Subgraph definition in GraphQL - Time & Space Complexity
When defining a subgraph in GraphQL, it is important to understand how the size of the data affects the work done.
We want to know how the time to process a subgraph grows as the data grows.
Analyze the time complexity of the following subgraph definition.
type Product @key(fields: "id") {
id: ID!
name: String
reviews: [Review]
}
type Review {
id: ID!
content: String
product: Product
}
This defines a subgraph with products and their reviews linked together.
Look for repeated data fetching or linking steps.
- Primary operation: Fetching each product and then fetching its list of reviews.
- How many times: For each product, the reviews are fetched, so the operation repeats for every product.
As the number of products and reviews grows, the total work grows too.
| Input Size (n products) | Approx.
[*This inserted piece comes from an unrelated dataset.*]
First-principles data

trigonal AlCu₄ZnZr₂ (P3̄m1) was studied in BEEF-vdW, where its density of states within about 0.2 eV of the Fermi level equals 0.451 states/eV per atom.
WMoRu2 (I4/mmm) was studied in GGA-PBEsol, where its density of states within about 0.2 eV of the Fermi level equals 1.010 states/eV per atom, its mean Fermi velocity equals 5.688 10⁵ m/s, its shear modulus (Hill average) equals 136.2 GPa, its Young's modulus (Hill average) equals 357.4 GPa, its elastic constant C11 equals 429.7 GPa and its elastic constant C12 equals 258.0 GPa.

Operations |
|---|---|
| 10 | Fetch 10 products + their reviews |
| 100 | Fetch 100 products + their reviews |
| 1000 | Fetch 1000 products + their reviews |
Pattern observation: The work grows roughly in proportion to the number of products and their reviews.
Time Complexity: O(n + m)
This means the time grows linearly with the number of products (n) plus the number of reviews (m).
[X] Wrong: "Fetching a subgraph is always constant time because it's just one query."
[OK] Correct: Even one query can fetch many items, so the time depends on how many products and reviews are included.
Understanding how subgraph definitions affect data fetching helps you explain performance in real projects.
What if the reviews field was paginated? How would that change the time complexity?